Wisconsin DNR officials reported wolves began re-establishing themselves in Wisconsin in 1975, with at least 248 there now, in 54 packs. State officials approved a management plan with a goal of 350 wolves in the state.

Two years ago, the FWS proposed to reclassify wolf status in much of the United States. The reclassification proposed to create a "Western Great Lakes population" including the states of Minnesota, Michigan, North Dakota, South Dakota and Wisconsin, in which "wolves in these states would be reclassified from endangered to threatened, joining Minnesota wolves in this classification." Apparently delisting the wolves in the three states that have already achieved recovery won't happen anytime in the near future.

The impact of such a large Great Lakes wolf population hasn't gone unnoticed in the livestock industry. The International Wolf Center published an article last fall noting that nearly 60 percent of sheep producers in the wolf zone of northern Minnesota have left the sheep business during the last decade of rapid wolf expansion, which is double the average attrition rate outside the wolf zone for the same period.

The reclassification proposal would impact Wyoming as well.

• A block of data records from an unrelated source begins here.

Computed values

r²SCAN run on amorphous phase of In-Ga-Zn-O with 4:2:3 cation stoichiometry, O atom (bonded to 2 Ga and 1 Zn; 1.99 Å from the defect) at interstitial H (charge -1; as a hydroxyl; nearest metals Ga at 2.4 Å, Zn at 2.5 Å, Ga at 2.8 Å, Ga at 2.9 Å and In at 3.0 Å) (remark: such values missed their lab check; a learned potential made the glass; it may ionize in a larger cell; metals trap two of the electrons, and in HSE06 such forms are almost never as stable as charge +1; includes a lasting rearrangement of the glass; the sign means little, as η is near 1) finished: ¹⁷O quadrupolar coupling constant C_Q = -3.24 MHz, EFG asymmetry parameter η = 0.92
LAK on r²SCAN geometries run on low-density amorphous InGaZnO₄ (4.75 g/cm³), O atom (bonded to 1 In, 1 Ga and 1 Zn; 3.36 Å from the defect) at an O vacancy holding one H (charge -1; as H on metal; the missing O was bonded to 2 In, 1 Ga and 1 Zn; nearest metals Ga at 1.7 Å, Zn at 2.6 Å, In at 2.6 Å, In at 3.0 Å and Zn at 3.4 Å) (remark: such values missed their lab check; a learned potential made the glass; it may ionize in a larger cell; metals trap two of the electrons, and in HSE06 such forms are almost never as stable as charge +1; includes a lasting rearrangement of the glass) finished: ¹⁷O quadrupolar coupling constant C_Q = 5.11 MHz
r²SCAN run on In-Zn-O in the amorphous phase (In:Zn at. ratio 1:3), O atom (bonded to 1 In and 3 Zn at 1.97 to 2.07 Å), defect-free, quenched sample 2 (remark: such values missed their lab check; a learned potential made the glass) finished: ¹⁷O quadrupolar coupling constant C_Q = -2.66 MHz, EFG asymmetry parameter η = 0.37
r²SCAN run on amorphous phase of In-Ga-Zn-O with 2:1:1 cation stoichiometry, O atom (bonded to 2 In and 1 Zn; 3.31 Å from the defect) at interstitial H (charge +1; as a hydroxyl; nearest metals In at 2.6 Å, In at 2.7 Å, In at 2.7 Å, Zn at 2.8 Å and Ga at 3.2 Å) (remark: such values missed their lab check; a learned potential made the glass) finished: ¹⁷O quadrupolar coupling constant C_Q = 4.33 MHz, EFG asymmetry parameter η = 0.21
r²SCAN run on amorphous In-Ga-Zn oxide (In:Ga:Zn = 1:3:6), O atom (bonded to 1 In, 2 Ga and 1 Zn at 1.84 to 2.37 Å), defect-free, quenched sample 3 (remark: such values missed their lab check; a learned potential made the glass) finished: ¹⁷O quadrupolar coupling constant C_Q = 3.26 MHz, EFG asymmetry parameter η = 0.86
HSE06 on r²SCAN geometries run on amorphous In-Ga-Zn oxide (In:Ga:Zn = 1:3:2), O atom (bonded to 2 Ga and 1 Zn; 2.83 Å from the defect) at interstitial H (charge -1; as H on metal; nearest metals In at 1.8 Å, Zn at 2.2 Å, Zn at 2.9 Å, Zn at 2.9 Å and Ga at 3.1 Å) (remark: such values missed their lab check; a learned potential made the glass; usually not the lowest form at this charge; includes a lasting rearrangement of the glass) finished: ¹⁷O quadrupolar coupling constant C_Q = 5.62 MHz
r²SCAN run on In-Ga-O in the amorphous phase (In:Ga at. ratio 1:1), O atom (bonded to 1 In and 2 Ga; 3.75 Å from the defect) at an O vacancy holding one H (charge +1; as H on metal; the missing O was bonded to 2 In and 1 Ga; nearest metals In at 1.8 Å, In at 2.0 Å, Ga at 2.8 Å, In at 3.6 Å and Ga at 3.7 Å) (remark: such values missed their lab check; a learned potential made the glass; includes a lasting rearrangement of the glass) finished: ¹⁷O quadrupolar coupling constant C_Q = 3.65 MHz, EFG asymmetry parameter η = 0.45
LAK on r²SCAN geometries run on amorphous phase of In-Ga-Zn-O with 1:1:2 cation stoichiometry, O atom (bonded to 2 In, 1 Ga and 1 Zn; 3.69 Å from the defect) at an O vacancy holding two H (charge 0; as two H on metals; the missing O was bonded to 3 In and 1 Zn; nearest metals In at 2.1 Å, Zn at 2.3 Å, In at 2.5 Å, In at 2.6 Å and Zn at 3.4 Å) (remark: such values missed their lab check; a learned potential made the glass; includes a lasting rearrangement of the glass) finished: ¹⁷O quadrupolar coupling constant C_Q = -2.54 MHz
r²SCAN run on In-Zn-O in the amorphous phase (In:Zn at. ratio 1:1), O atom (bonded to 3 In and 1 Zn; 3.06 Å from the defect) at an O vacancy (charge 0; the missing O was bonded to 2 In and 1 Zn; nearest metals In at 1.7 Å, Zn at 2.0 Å, In at 2.2 Å, In at 3.1 Å and Zn at 3.8 Å) (remark: such values missed their lab check; a learned potential made the glass) finished: ¹⁷O quadrupolar coupling constant C_Q = 1.89 MHz, EFG asymmetry parameter η = 0.17
LAK on r²SCAN geometries run on amorphous phase of In-Ga-Zn-O with 3:1:1 cation stoichiometry, O atom (bonded to 3 In and 1 Zn; 3.88 Å from the defect) at interstitial H (charge -1; as H on metal; nearest metals Ga at 1.6 Å, Ga at 2.1 Å, Ga at 3.1 Å, In at 3.2 Å and In at 3.2 Å) (remark: such values missed their lab check; a learned potential made the glass; usually not the lowest form at this charge) finished: ¹⁷O quadrupolar coupling constant C_Q = 3.72 MHz
HSE06 on r²SCAN geometries run on amorphous In-Ga-Zn oxide (In:Ga:Zn = 1:2:1), O atom (bonded to 1 In, 2 Ga and 1 Zn; 3.92 Å from the defect) at interstitial H (charge +1; as a hydroxyl; nearest metals Zn at 2.5 Å, Zn at 2.5 Å, Zn at 2.5 Å, Ga at 3.2 Å and Ga at 3.2 Å) (remark: such values missed their lab check; a learned potential made the glass) finished: ¹⁷O quadrupolar coupling constant C_Q = 2.72 MHz
LAK on r²SCAN geometries run on amorphous form of Ga₂O₃, O atom (bonded to 3 Ga; 3.72 Å from the defect) at an O vacancy (charge 0; the missing O was bonded to 3 Ga; nearest metals Ga at 1.2 Å, Ga at 1.9 Å, Ga at 2.5 Å, Ga at 3.3 Å and Ga at 3.4 Å) (remark: such values missed their lab check; a learned potential made the glass; includes a lasting rearrangement of the glass) finished: ¹⁷O quadrupolar coupling constant C_Q = 3.05 MHz
r²SCAN run on Ga-Zn-O in the amorphous phase (Ga:Zn at. ratio 5:1), O atom (bonded to 3 Ga; 3.42 Å from the defect) (the higher in coupling of 2 such) at an O vacancy holding one H (charge +1; as H on metal; the missing O was bonded to 2 Ga and 1 Zn; nearest metals Ga at 1.9 Å, Ga at 2.0 Å, Ga at 3.2 Å, Ga at 3.3 Å and Zn at 3.5 Å) (remark: such values missed their lab check; a learned potential made the glass) finished: ¹⁷O quadrupolar coupling constant C_Q = 6.35 MHz, EFG asymmetry parameter η = 0.28
r²SCAN run on In-Ga-O in the amorphous phase (In:Ga at. ratio 3:1), O atom (bonded to 3 In; 3.07 Å from the defect) (the higher in coupling of 2 such) at interstitial H (charge -1; as H on metal; nearest metals In at 1.9 Å, In at 2.0 Å, Ga at 3.0 Å, In at 3.1 Å and In at 3.4 Å) (remark: such values missed their lab check; a learned potential made the glass; usually not the lowest form at this charge; includes a lasting rearrangement of the glass) finished: ¹⁷O quadrupolar coupling constant C_Q = 5.46 MHz, EFG asymmetry parameter η = 0.15
r²SCAN run on amorphous phase of In-Ga-Zn-O with 3:1:2 cation stoichiometry, O atom (bonded to 1 In, 1 Ga and 1 Zn; 2.87 Å from the defect) at an O vacancy (charge +2; the missing O was bonded to 1 In and 3 Zn; nearest metals Zn at 2.2 Å, In at 2.3 Å, Zn at 2.5 Å, Zn at 2.5 Å and Zn at 3.4 Å) (remark: such values missed their lab check; a learned potential made the glass) finished: ¹⁷O quadrupolar coupling constant C_Q = 5.64 MHz, EFG asymmetry parameter η = 0.54
LAK on r²SCAN geometries run on amorphous phase of In-Ga-Zn-O with 10:1:1 cation stoichiometry, O atom (bonded to 4 In at 2.16 to 2.41 Å), defect-free, quenched sample 2 (remark: such values missed their lab check; a learned potential made the glass) finished: ¹⁷O quadrupolar coupling constant C_Q = -1.42 MHz
HSE06 on r²SCAN geometries run on Ga-Zn-O in the amorphous phase (Ga:Zn at. ratio 1:1), O atom (bonded to 2 Ga and 1 Zn at 1.83 to 2.02 Å), defect-free, quenched sample 2 (remark: such values missed their lab check; a learned potential made the glass) finished: ¹⁷O quadrupolar coupling constant C_Q = 4.63 MHz
HSE06 on r²SCAN geometries run on amorphous In-Ga-Zn oxide (In:Ga:Zn = 1:1:4), O atom (bonded to 4 Zn; 2.93 Å from the defect) at an O vacancy holding one H (charge -1; as H on metal; the missing O was bonded to 1 In and 2 Zn; nearest metals Zn at 1.9 Å, Zn at 1.9 Å, In at 2.5 Å, Zn at 3.0 Å and Ga at 3.1 Å) (remark: such values missed their lab check; a learned potential made the glass; metals trap two of the electrons, and in HSE06 such forms are almost never as stable as charge +1; includes a lasting rearrangement of the glass) finished: ¹⁷O quadrupolar coupling constant C_Q = -1.82 MHz
HSE06 on r²SCAN geometries run on amorphous In-Zn oxide (In:Zn = 1:5), O atom (bonded to 1 In and 3 Zn; 3.48 Å from the defect) at an O vacancy holding one H (charge -1; as H on metal; the missing O was bonded to 4 Zn; nearest metals Zn at 1.8 Å, Zn at 1.9 Å, Zn at 2.2 Å, Zn at 2.8 Å and Zn at 3.4 Å) (remark: such values missed their lab check; a learned potential made the glass; it may ionize in a larger cell; metals trap two of the electrons, and in HSE06 such forms are almost never as stable as charge +1) finished: ¹⁷O quadrupolar coupling constant C_Q = 1.06 MHz
r²SCAN run on amorphous phase of In-Ga-Zn-O with 1:4:1 cation stoichiometry, O atom (bonded to 1 In and 3 Ga; to 1 In and 2 Ga without the defect; 2.43 Å from the defect) at an O vacancy holding one H (charge +1; as H on metal; the missing O was bonded to 3 Ga; nearest metals Ga at 1.8 Å, Ga at 2.0 Å, Ga at 2.2 Å, Ga at 3.1 Å and Zn at 3.1 Å) (remark: such values missed their lab check; a learned potential made the glass) finished: ¹⁷O quadrupolar coupling constant C_Q = 2.79 MHz, EFG asymmetry parameter η = 0.19
r²SCAN run on amorphous phase of In-Ga-Zn-O with 4:1:1 cation stoichiometry, O atom (bonded to 3 In and 1 Zn; 3.21 Å from the defect) at interstitial H (charge -1; as a hydroxyl; nearest metals Ga at 2.5 Å, In at 2.6 Å, In at 2.7 Å, Ga at 2.8 Å and In at 3.1 Å) (remark: such values missed their lab check; a learned potential made the glass; metals trap two of the electrons, and in HSE06 such forms are almost never as stable as charge +1; includes a lasting rearrangement of the glass) finished: ¹⁷O quadrupolar coupling constant C_Q = 1.90 MHz, EFG asymmetry parameter η = 0.67
LAK on r²SCAN geometries run on In-Ga-O in the amorphous phase (In:Ga at. ratio 1:2), O atom (bonded to 3 In and 1 Ga at 1.83 to 2.29 Å), defect-free, quenched sample 2 (remark: such values missed their lab check; a learned potential made the glass) finished: ¹⁷O quadrupolar coupling constant C_Q = -2.24 MHz
LAK on r²SCAN geometries run on amorphous In-Ga-Zn oxide (In:Ga:Zn = 3:2:1), O atom (bonded to 2 Ga; 3.78 Å from the defect) at an O vacancy (charge 0; the missing O was bonded to 2 In, 1 Ga and 1 Zn; nearest metals Zn at 1.7 Å, Ga at 1.7 Å, In at 2.6 Å, In at 3.0 Å and In at 3.7 Å) (remark: such values missed their lab check; a learned potential made the glass) finished: ¹⁷O quadrupolar coupling constant C_Q = 4.79 MHz
LAK on r²SCAN geometries run on amorphous form of In₂O₃, O atom (bonded to 4 In; 3.53 Å from the defect) at an O vacancy (charge 0; the missing O was bonded to 4 In; nearest metals In at 1.6 Å, In at 2.1 Å, In at 2.1 Å and In at 2.7 Å) (remark: such values missed their lab check; a learned potential made the glass; it may ionize in a larger cell) finished: ¹⁷O quadrupolar coupling constant C_Q = -2.03 MHz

FWS proposed to create a "Western population" including the states of Colorado, Idaho, Montana, Oregon, Utah, Washington, Wyoming and portions of Arizona and New Mexico.

"These wolves would be reclassified from endangered to threatened," FWS reported. "The non-essential, experimental status of wolves in the Yellowstone National Park area and central Idaho would remain, and a special rule would extend similar flexible conservation and control measures to the entire Western population."

Although the reclassification of wolf populations was supposed to be a year-long process, it is now approaching the year-two mark, with no decision issued, although FWS said the decision could be forthcoming as early as this month.

Last summer, an International Wolf Center article predicted that an expanded wolf recovery area wouldn't come with expanded recovery goals, but noted that wolf advocates were already objecting to this notion for wolves in the Northern Rockies. The article also predicted that livestock producers wouldn't be satisfied either because "Livestock interests want to see federal protections for wolves completely removed, rather than lessened, in Minnesota, Michigan and Wisconsin, as well as Idaho, Montana and Wyoming."